Pong designer and videogame pioneer Al Alcorn will be speaking at the 2009 California Extreme show this Saturday. He will be participating on a panel where he’ll join Mike Hally (Gravitar, Star Wars), Steve Ritchie (Flash, High Speed, Terminator 2: Judgment Day), and Owen Rubin (Major Havoc, Space Duel, Battlezone) and take Q&A from the audience. California Extreme is July 11-12, 2009, in the Santa Clara, CA, Hyatt Regency. The show features hands-on access to 150+ arcade pinball and videogame machines, all set to free play.

Me? I’ll be there on Saturday with 17 hyper-smart students from the COSMOS program, trying hard to avoid Defender p0wnage.

July 8, 2009

Mateas named MacArthur Foundation Chair

Michael Mateas

Michael Mateas has been selected as the inaugural MacArthur Foundation Endowed Chair for the UC Santa Cruz campus. The MacArthur Chair was established in 2009 for the purpose of supporting research, public service, and teaching that promotes the objectives of the MacArthur Foundation, which include working to defend human rights, advance global conservation and security, make cities better places, and understand how technology is affecting children and society. Michael was selected for the chair based on his proposal, “Radically Expanding the Expressive Power of Serious Games.” Michael, an Associate Professor of Computer Science at the University of California, Santa Cruz, will hold the chair for five years.

June 20, 2009

Craig Reynolds on Crowds and Emergent Teamwork

This past January, Craig Reynolds from Sony’s research group in Foster City gave a presentation at UC Santa Cruz on current challenges in creating computational crowds, especially those where the members of the crowd are cooperating to perform some task. A video of the talk can be viewed here:

https://slugtube.soe.ucsc.edu/play-video.php?ID=1072

As a contrast to the recent talk by Mark Henne from Pixar, this talk focused on the underlying algorithmic difficulty of creating the desired algorithmic behavior. Mark’s talk focused more on how to integrate behavior into an existing pipeline, and challenges with ensuring the filmmakers retained artistic control over the procedurally generated scene.

June 19, 2009

Games for girls segment on Today show

This segment on the Today show, aired June 18, 2009, talks about how the games industry is increasingly focusing on girls and women in game creation and marketing. While the segment has its cringeworthy moments (floating talking head in a video game world, ew!), it mostly provides a good overview of current industry thinking about designing and marketing games for girls and women. Interviews with women on the floor of GDC are generally very good.

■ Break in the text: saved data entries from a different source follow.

DFT results

compound & space group & case & functional & remark & result \\
\hline
Pt5HgP & P4/mmm & r2SCAN structure & r2SCAN + Boltzmann transport with a constant mean free path & this method missed its lab check & effective carrier density derived from the magnitude of the averaged Hall coefficient at 295 K 1.61 ×10²² cm⁻³; μ$_{H}$/λ at 295 K (mean free path λ in nm) 2.49 cm²/(V s) \\
Co4 Sb12 Sn1 & Im-3, cubic & DFT-r2SCAN optimised crystal structure & HSE06 + Boltzmann transport with a constant mean free path & the same calculation in r2SCAN missed its lab check & effective carrier density derived from the magnitude of the averaged Hall coefficient at 295 K 1.66 ×10²² cm⁻³; μ$_{H}$/λ at 295 K (mean free path λ in nm) 1.38 cm²/(V s) \\
Ga2 La1 & P6/mmm, hexagonal & DFT-r2SCAN optimised crystal structure & r2SCAN+SOC + Boltzmann transport with a constant mean free path & the same calculation in r2SCAN missed its lab check; the lattice has imaginary phonons at 295 K in one or more functionals & effective carrier density derived from the magnitude of the averaged Hall coefficient at 295 K 16.5 ×10²² cm⁻³; μ$_{H}$/λ at 295 K (mean free path λ in nm) 0.203 cm²/(V s) \\
B1 C3 Lu3 & Cmcm, orthorhombic & structure optimized with r2SCAN, axes chosen so that c > b > a & LAK + Boltzmann transport with a constant mean free path & the same calculation in r2SCAN missed its lab check & effective carrier density derived from the magnitude of the averaged Hall coefficient at 295 K 1.23 ×10²² cm⁻³; μ$_{H}$/λ at 295 K (mean free path λ in nm) 0.805 cm²/(V s) \\
Heusler ScPd$_{2}$Sn & Fm-3m, cubic & DFT-r2SCAN optimised crystal structure & r2SCAN + Boltzmann transport with a constant mean free path & this method missed its lab check & effective carrier density derived from the magnitude of the averaged Hall coefficient at 295 K 1.63 ×10²² cm⁻³; μ$_{H}$/λ at 295 K (mean free path λ in nm) 2.74 cm²/(V s) \\
Co2 Si2 Y1 & I4/mmm, tetragonal & DFT-r2SCAN optimised crystal structure & HSE06 + Boltzmann transport with a constant mean free path & the same calculation in r2SCAN missed its lab check & effective carrier density derived from the magnitude of the averaged Hall coefficient at 295 K 2.36 ×10²² cm⁻³; μ$_{H}$/λ at 295 K (mean free path λ in nm) 1.65 cm²/(V s) \\
La1 Rh3 Si2 & Imma, orthorhombic & geometry optimized at the r²SCAN level, axis convention c < a < b & r2SCAN + Boltzmann transport with a constant mean free path & this method missed its lab check; so anisotropic that a polycrystal's value can lie far from the mean & effective carrier density derived from the magnitude of the averaged Hall coefficient at 295 K 0.298 ×10²² cm⁻³; μ$_{H}$/λ at 295 K (mean free path λ in nm) 5.29 cm²/(V s) \\
BaAg2 & P6/mmm & r2SCAN structure & PBEsol + Boltzmann transport with a constant mean free path & the same calculation in r2SCAN missed its lab check & effective carrier density derived from the magnitude of the averaged Hall coefficient at 295 K 0.831 ×10²² cm⁻³; μ$_{H}$/λ at 295 K (mean free path λ in nm) 3.38 cm²/(V s) \\
Sb2 Ti1 & I4/mcm, tetragonal & DFT-r2SCAN optimised crystal structure & PBEsol + Boltzmann transport with a constant mean free path & the same calculation in r2SCAN missed its lab check & effective carrier density derived from the magnitude of the averaged Hall coefficient at 295 K 0.189 ×10²² cm⁻³; μ$_{H}$/λ at 295 K (mean free path λ in nm) 4.64 cm²/(V s) \\
Hg2 Mg1 & I4/mmm, tetragonal & DFT-r2SCAN optimised crystal structure & r2SCAN+SOC + Boltzmann transport with a constant mean free path & the same calculation in r2SCAN missed its lab check & effective carrier density derived from the magnitude of the averaged Hall coefficient at 295 K 29.5 ×10²² cm⁻³; μ$_{H}$/λ at 295 K (mean free path λ in nm) 0.149 cm²/(V s) \\
In1 Pt2 Sr2 & C2/c, monoclinic & r2SCAN-optimized geometry with lattice parameters b < c < a & LAK + Boltzmann transport with a constant mean free path & the same calculation in r2SCAN missed its lab check & effective carrier density derived from the magnitude of the averaged Hall coefficient at 295 K 4.39 ×10²² cm⁻³; μ$_{H}$/λ at 295 K (mean free path λ in nm) 0.340 cm²/(V s) \\
Y4C5 & Pbam & r2SCAN structure, axes c < a < b & LAK + Boltzmann transport with a constant mean free path & the same calculation in r2SCAN missed its lab check & effective carrier density derived from the magnitude of the averaged Hall coefficient at 295 K 4.58 ×10²² cm⁻³; μ$_{H}$/λ at 295 K (mean free path λ in nm) 0.643 cm²/(V s) \\
P1 Pt1 Y1 & P-6m2, hexagonal & DFT-r2SCAN optimised crystal structure & r2SCAN+SOC + Boltzmann transport with a constant mean free path & the same calculation in r2SCAN missed its lab check & effective carrier density derived from the magnitude of the averaged Hall coefficient at 295 K 2.27 ×10²² cm⁻³; μ$_{H}$/λ at 295 K (mean free path λ in nm) 1.58 cm²/(V s) \\
Ba2 P3 Pd1 & P2$_{1}$/c, monoclinic & structure optimized with r2SCAN, axes chosen so that c > b > a & PBEsol + Boltzmann transport with a constant mean free path & the same calculation in r2SCAN missed its lab check; without dispersion, so weakly bound layers or chains may lie too far apart; so anisotropic that a polycrystal's value can lie far from the mean & effective carrier density derived from the magnitude of the averaged Hall coefficient at 295 K 5.18 ×10²² cm⁻³; μ$_{H}$/λ at 295 K (mean free path λ in nm) 0.257 cm²/(V s) \\
Sr3 Tl5 & Cmcm, orthorhombic & r2SCAN-relaxed structure, b < a < c & HSE06 + Boltzmann transport with a constant mean free path & the same calculation in r2SCAN missed its lab check & effective carrier density derived from the magnitude of the averaged Hall coefficient at 295 K 2.18 ×10²² cm⁻³; μ$_{H}$/λ at 295 K (mean free path λ in nm) 0.951 cm²/(V s) \\
C1 I1 Y1 & C2/m, monoclinic & r2SCAN-relaxed structure, b < a < c & LAK + Boltzmann transport with a constant mean free path & the same calculation in r2SCAN missed its lab check; without dispersion, so weakly bound layers or chains may lie too far apart; so anisotropic that a polycrystal's value can lie far from the mean; numerically unsure, as it hardly conducts in one direction & effective carrier density derived from the magnitude of the averaged Hall coefficient at 295 K 0.324 ×10²² cm⁻³ \\
Li2 Pt1 Sb1 & F-43m, cubic & DFT-r2SCAN optimised crystal structure & PBEsol + Boltzmann transport with a constant mean free path & the same calculation in r2SCAN missed its lab check & effective carrier density derived from the magnitude of the averaged Hall coefficient at 295 K 2.55 ×10²² cm⁻³; μ$_{H}$/λ at 295 K (mean free path λ in nm) 2.11 cm²/(V s) \\
B2 ScAl & - & DFT-r2SCAN optimised crystal structure & HSE06 + Boltzmann transport with a constant mean free path & the same calculation in r2SCAN missed its lab check & effective carrier density derived from the magnitude of the averaged Hall coefficient at 295 K 8.02 ×10²² cm⁻³; μ$_{H}$/λ at 295 K (mean free path λ in nm) 0.398 cm²/(V s) \\
TiRhSi & Pnma & r2SCAN structure, axes b < a < c & r2SCAN + Boltzmann transport with a constant mean free path & this method missed its lab check; the bands' parts of the mean Hall coefficient nearly cancel, so unequal scattering could change even its sign & effective carrier density derived from the magnitude of the averaged Hall coefficient at 295 K 8.62 ×10²² cm⁻³; μ$_{H}$/λ at 295 K (mean free path λ in nm) 0.472 cm²/(V s) \\
Ga3 Ta5 & I4/mcm, tetragonal & DFT-r2SCAN optimised crystal structure & r2SCAN + Boltzmann transport with a constant mean free path & this method missed its lab check; so anisotropic that a polycrystal's value can lie far from the mean & effective carrier density derived from the magnitude of the averaged Hall coefficient at 295 K 1.19 ×10²² cm⁻³; μ$_{H}$/λ at 295 K (mean free path λ in nm) 2.39 cm²/(V s) \\
bcc Rb & - & DFT-r2SCAN optimised crystal structure & r2SCAN+SOC + Boltzmann transport with a constant mean free path & the same calculation in r2SCAN missed its lab check & effective carrier density derived from the magnitude of the averaged Hall coefficient at 295 K 1.05 ×10²² cm⁻³; μ$_{H}$/λ at 295 K (mean free path λ in nm) 2.24 cm²/(V s) \\
Hf1 Re1 Si1 & P-62m, hexagonal & DFT-r2SCAN optimised crystal structure & r2SCAN + Boltzmann transport with a constant mean free path & this method missed its lab check; so anisotropic that a polycrystal's value can lie far from the mean & effective carrier density derived from the magnitude of the averaged Hall coefficient at 295 K 0.343 ×10²² cm⁻³; μ$_{H}$/λ at 295 K (mean free path λ in nm) 5.02 cm²/(V s) \\
K1 Na2 & P6$_{3}$/mmc, hexagonal & DFT-r2SCAN optimised crystal structure & r2SCAN + Boltzmann transport with a constant mean free path & this method missed its lab check; a lower, magnetic state may exist; the bands' parts of the mean Hall coefficient nearly cancel, so unequal scattering could change even its sign & effective carrier density derived from the magnitude of the averaged Hall coefficient at 295 K 2.01 ×10²² cm⁻³; μ$_{H}$/λ at 295 K (mean free path λ in nm) 1.35 cm²/(V s) \\
Au2 Y3 & P4/mbm, tetragonal & DFT-r2SCAN optimised crystal structure & LAK + Boltzmann transport with a constant mean free path & the same calculation in r2SCAN missed its lab check & effective carrier density derived from the magnitude of the averaged Hall coefficient at 295 K 2.83 ×10²² cm⁻³; μ$_{H}$/λ at 295 K (mean free path λ in nm) 0.908 cm²/(V s) \\
Ga3 La1 Pd2 & P6/mmm, hexagonal & DFT-r2SCAN optimised crystal structure & r2SCAN+SOC + Boltzmann transport with a constant mean free path & the same calculation in r2SCAN missed its lab check & effective carrier density derived from the magnitude of the averaged Hall coefficient at 295 K 5.00 ×10²² cm⁻³; μ$_{H}$/λ at 295 K (mean free path λ in nm) 1.01 cm²/(V s) \\
La2Sn5 & Cmmm & r2SCAN structure, axes a < c < b & r2SCAN+SOC + Boltzmann transport with a constant mean free path & the same calculation in r2SCAN missed its lab check; so anisotropic that a polycrystal's value can lie far from the mean & effective carrier density derived from the magnitude of the averaged Hall coefficient at 295 K 1.03 ×10²² cm⁻³; μ$_{H}$/λ at 295 K (mean free path λ in nm) 1.97 cm²/(V s) \\
Cu1 Hf1 Si2 & P4/nmm, tetragonal & DFT-r2SCAN optimised crystal structure & HSE06 + Boltzmann transport with a constant mean free path & the same calculation in r2SCAN missed its lab check & effective carrier density derived from the magnitude of the averaged Hall coefficient at 295 K 1.23 ×10²² cm⁻³; μ$_{H}$/λ at 295 K (mean free path λ in nm) 3.47 cm²/(V s) \\
Sc4Ir7Ge6 & Im-3m & r2SCAN structure & r2SCAN + Boltzmann transport with a constant mean free path & this method missed its lab check; the bands' parts of the mean Hall coefficient nearly cancel, so unequal scattering could change even its sign & effective carrier density derived from the magnitude of the averaged Hall coefficient at 295 K 9.55 ×10²² cm⁻³; μ$_{H}$/λ at 295 K (mean free path λ in nm) 0.258 cm²/(V s) \\
Ag1 Pb3 Zr5 & P6$_{3}$/mcm, hexagonal & DFT-r2SCAN optimised crystal structure & PBEsol + Boltzmann transport with a constant mean free path & the same calculation in r2SCAN missed its lab check; the mean Hall coefficient's sign depends on the scattering that is assumed; so anisotropic that a polycrystal's value can lie far from the mean & effective carrier density derived from the magnitude of the averaged Hall coefficient at 295 K 2.94 ×10²² cm⁻³; μ$_{H}$/λ at 295 K (mean free path λ in nm) 1.05 cm²/(V s) \\
Au5 Sr1 & P6/mmm, hexagonal & DFT-r2SCAN optimised crystal structure & PBEsol + Boltzmann transport with a constant mean free path & the same calculation in r2SCAN missed its lab check & effective carrier density derived from the magnitude of the averaged Hall coefficient at 295 K 1.85 ×10²² cm⁻³; μ$_{H}$/λ at 295 K (mean free path λ in nm) 2.46 cm²/(V s) \\
tetragonal Nb$_{5}$Ge$_{3}$ & - & DFT-r2SCAN optimised crystal structure & r2SCAN+SOC + Boltzmann transport with a constant mean free path & the same calculation in r2SCAN missed its lab check & effective carrier density derived from the magnitude of the averaged Hall coefficient at 295 K 1.75 ×10²² cm⁻³; μ$_{H}$/λ at 295 K (mean free path λ in nm) 1.49 cm²/(V s) \\
Rh3P2 & P-4m2 & r2SCAN structure & HSE06 + Boltzmann transport with a constant mean free path & the same calculation in r2SCAN missed its lab check; the lattice has imaginary phonons at 295 K in one or more functionals & effective carrier density derived from the magnitude of the averaged Hall coefficient at 295 K 14.9 ×10²² cm⁻³; μ$_{H}$/λ at 295 K (mean free path λ in nm) 0.263 cm²/(V s) \\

My daughter Tatum is shown in the segment (she’s in the light blue top with brown straps). She was invited up to Ubisoft in San Francisco for an afternoon during GDC for the taping of the segment. They were great hosts!

June 15, 2009

Mark Henne talk at UCSC

On Friday, May 29, 2009, Mark Henne from Pixar came to UCSC and gave a talk on crowds in the movie Wall-E. You can watch the video here:

https://slugtube.soe.ucsc.edu/play-video.php?ID=1070

I was impressed by the complexity of the AI underlying the characters that comprise the crowds, another reminder of just how complex seemingly simple real-world behaviors can be. I was also struck by how the entire process was optimized to ensure that the artists could, if desired, take a single character from a crowd and manually change its look and behavior. This is consistent with the entire filmmaking process at Pixar, which is optimized for complete artistic control over the end product. Games, in contrast, are much more willing to accept the limitations of the game engine being used.